PAGE TEXT:
Changing Backend File Parser

Dyfan Jones

Intro

noctua is dependent on data.table to read data into R. This is down to the amazing speed data.table offers when reading files into R. However a new package, with equally impressive read speeds, has come onto the scene called vroom. As vroom has been designed to only read data into R, similarly to readr, data.table is still used for all of the heavy lifting. However if a user wishes to use vroom as the file parser, noctua_options function has been created to enable this:

library(DBI)
library(noctua)

con = dbConnect(athena())

noctua_options(file_parser = c("data.table", "vroom"))

By setting the file_parser to "vroom" then the backend will change to allow vroom’s file parser to be used instead of data.table.

Change back to data.table

To go back to using data.table as the file parser it is a simple as calling the noctua_options function:

# return to using data.table as file parser
noctua_options()

Swapping on the fly

This makes it very flexible to swap between each file parser even between each query execution:

library(DBI)
library(noctua)

con = dbConnect(athena())

# upload data
dbWriteTable(con, "iris", iris)

# use default data.table file parser
df1 = dbGetQuery(con, "select * from iris")

# use vroom as file parser
noctua_options("vroom")
df2 = dbGetQuery(con, "select * from iris")

# return back to data.table file parser
noctua_options()
df3 = dbGetQuery(con, "select * from iris")

Why should you consider vroom?

If you aren’t sure whether to use vroom over data.table, I draw your attention to vroom boasting a whopping 1.40GB/sec throughput.

Statistics taken from vroom’s github readme

package version time (sec) speed-up throughput
vroom 1.1.0 1.14 58.44 1.40 GB/sec
data.table 1.12.8 11.88 5.62 134.13 MB/sec
readr 1.3.1 29.02 2.30 54.92 MB/sec
read.delim 3.6.2 66.74 1.00 23.88 MB/sec

WORK TO COMPLETE: According to the page on changing the backend file parser, which function has been created to let a user choose vroom as the file parser in noctua?

RAW DATA:
Computed values

Q: What does r²SCAN+rVV10 give for P-3m1 Sb2Te(0001) on P63/mmc SrCuAs(11-20) (remark: this method failed a lab check: work of separation)?
A: The work of separation is 0.710 J/m².

Q: What does r²SCAN+rVV10 give for an AlP(110)/InGaZnO₄(112̄0) junction?
A: The work of separation is 1.38 J/m², the shortest distance across is 1.71 Å and the interface dipole is 0.798 eV.

Task: estimate the r²SCAN+rVV10 result for a Cr₂AlC(0001)/rhombohedral InSe(0001) junction, lattice match 2 (remark: this method failed a lab check: work of separation).
Answer: work of separation 1.72 J/m²

Task: estimate the HSE06 + spin-orbit coupling result for the HgCdS (Hg content 50%)/Zn₀.₇₅Mg₀.₂₅S₀.₄₃₇₅Te₀.₅₆₂₅ heterojunction, (001) orientation, at the in-plane lattice constant of InP.
Answer: electron barrier from the first layer into the second 1.58 eV, hole barrier from the first layer into the second -0.562 eV, calculated first layer's gap 1.16 eV and calculated second layer's gap 2.17 eV

Task: estimate the r²SCAN+rVV10 with HSE06 band edges result for the Bi₁₂GeO₂₀(100)/Zr₃GeO₈(001) heterojunction.
Answer: valence offset (film less substrate) 0.827 eV and conduction offset (film less substrate) -1.52 eV

Task: estimate the r²SCAN+rVV10 result for Fm-3m SrO(100) on P42/nmc HfO2(001).
Answer: work of separation 0.951 J/m², shortest distance across 2.56 Å and interface dipole -2.02 eV

Task: estimate the r²SCAN+rVV10 with HSE06 band edges result for the cubic HfO₂(111)/HfS₂(0001) heterojunction, lattice match 2.
Answer: valence offset (film less substrate) -0.905 eV and conduction offset (film less substrate) 2.68 eV

Q: What does r²SCAN+rVV10 with HSE06 band edges give for RuO₂(110) on SiO₂(001) (P4₁2₁2) (remark: this method failed a lab check: a barrier's change between two metals on one substrate)?
A: The electron barrier is 4.70 eV and the hole barrier is 2.85 eV.

Q: What does r²SCAN+rVV10 give for an InTaO₄(010)/CuInSe₂(101) junction?
A: The work of separation is 0.674 J/m², the shortest distance across is 2.14 Å and the interface dipole is -0.402 eV.

Q: What does r²SCAN+rVV10 give for Fm-3m TiN(100) on F-43m TiPtGe(100)?
A: The shortest distance across is 2.04 Å and the interface dipole is -1.67 eV.

Q: What does r²SCAN+rVV10 give for a Pm(0001)/TiTc(100) junction?
A: The work of separation is 3.72 J/m², the shortest distance across is 2.59 Å and the contact potential is -0.916 eV.

Q: What does r²SCAN+rVV10 give for a ZrSiSe(001)/tetragonal MoO₂(001) junction?
A: The work of separation is 1.23 J/m², the shortest distance across is 2.66 Å and the contact potential is 0.585 eV.

Q: What does r²SCAN+rVV10 with HSE06 band edges give for the Na₂O(111)/CdBr₂(0001) [4H polytype] heterojunction?
A: The valence offset (film less substrate) is 2.89 eV and the conduction offset (film less substrate) is 2.60 eV.

Q: What does r²SCAN+rVV10 give for CuZn(110) bonded to Hf-ended SrHfO₃(101) (orthorhombic perovskite structure) (remark: this method failed a lab check: a work of adhesion's change between two substrates)?
A: The work of separation is 1.13 J/m², the work of adhesion (at most twice the metal's surface energy) is 1.13 J/m² and the contact angle is 107 degrees.

Q: What does r²SCAN+rVV10 give for Im-3m Ta(110) on Pnma Sb2Se3(100)?
A: The shortest distance across is 2.50 Å and the interface dipole is 0.154 eV.

Task: estimate the r²SCAN+rVV10 result for the 2D heterostructure ZrS₃/SnS.
Answer: binding energy 16.9 meV/Å², spacing 3.39 Å and interface dipole 0.0854 eV

Task: estimate the r²SCAN+rVV10 result for R-3m RbHoO2(10-14) on Pnma BaSi2O5(100).
Answer: work of separation 0.712 J/m², shortest distance across 2.48 Å and interface dipole 0.627 eV

Task: estimate the a dielectric-dependent hybrid + spin-orbit coupling result for the β-Al₀.₂₅In₀.₂₅Ga₁.₅O₃/β-Al₀.₅In₀.₅GaO₃ heterojunction, (001) orientation, at the in-plane lattice constant of β-Al₀.₂₅In₀.₂₅Ga₁.₅O₃.
Answer: electron barrier from the first layer into the second -0.000641 eV, calculated first layer's gap 4.93 eV and calculated second layer's gap 4.76 eV

Task: estimate the r²SCAN+rVV10 result for a Ca₂SnO₄(010)/TiO₂(110) (P4₂/mnm) junction.
Answer: work of separation 1.39 J/m², shortest distance across 1.79 Å and interface dipole -2.47 eV

Task: estimate the r²SCAN+rVV10 result for an Al(100)/K₂PtCl₄(111) junction (remark: this method failed a lab check: work of separation).
Answer: work of separation 0.686 J/m²

Task: estimate the r²SCAN+rVV10 result for a Hf(101̄0)/BaS(100) junction (remark: this method failed a lab check: work of separation).
Answer: work of separation 1.16 J/m²

Task: estimate the r²SCAN+rVV10 with HSE06 band edges result for WSi₂(001) on WO₃(001) (remark: this method failed a lab check: a barrier's change between two metals on one substrate).
Answer: electron barrier -0.591 eV and hole barrier 2.26 eV

Task: estimate the a dielectric-dependent hybrid + spin-orbit coupling result for the La₀.₅Y₀.₅ScO₃/K₀.₅Ag₀.₅Ta₀.₅Nb₀.₅O₃ heterojunction, (001) orientation, at the in-plane lattice constant of K₀.₅Ag₀.₅TaO₃.
Answer: hole barrier from the first layer into the second -0.404 eV, calculated first layer's gap 6.35 eV and calculated second layer's gap 3.11 eV

Task: estimate the r²SCAN+rVV10 with HSE06 band edges result for P63/mmc Zr(10-10) on P21/c HfO2(10-1) (remark: this method failed a lab check: a barrier's change between two metals on one substrate).
Answer: electron barrier 0.999 eV and hole barrier 4.67 eV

TASK SOLUTION: noctua_options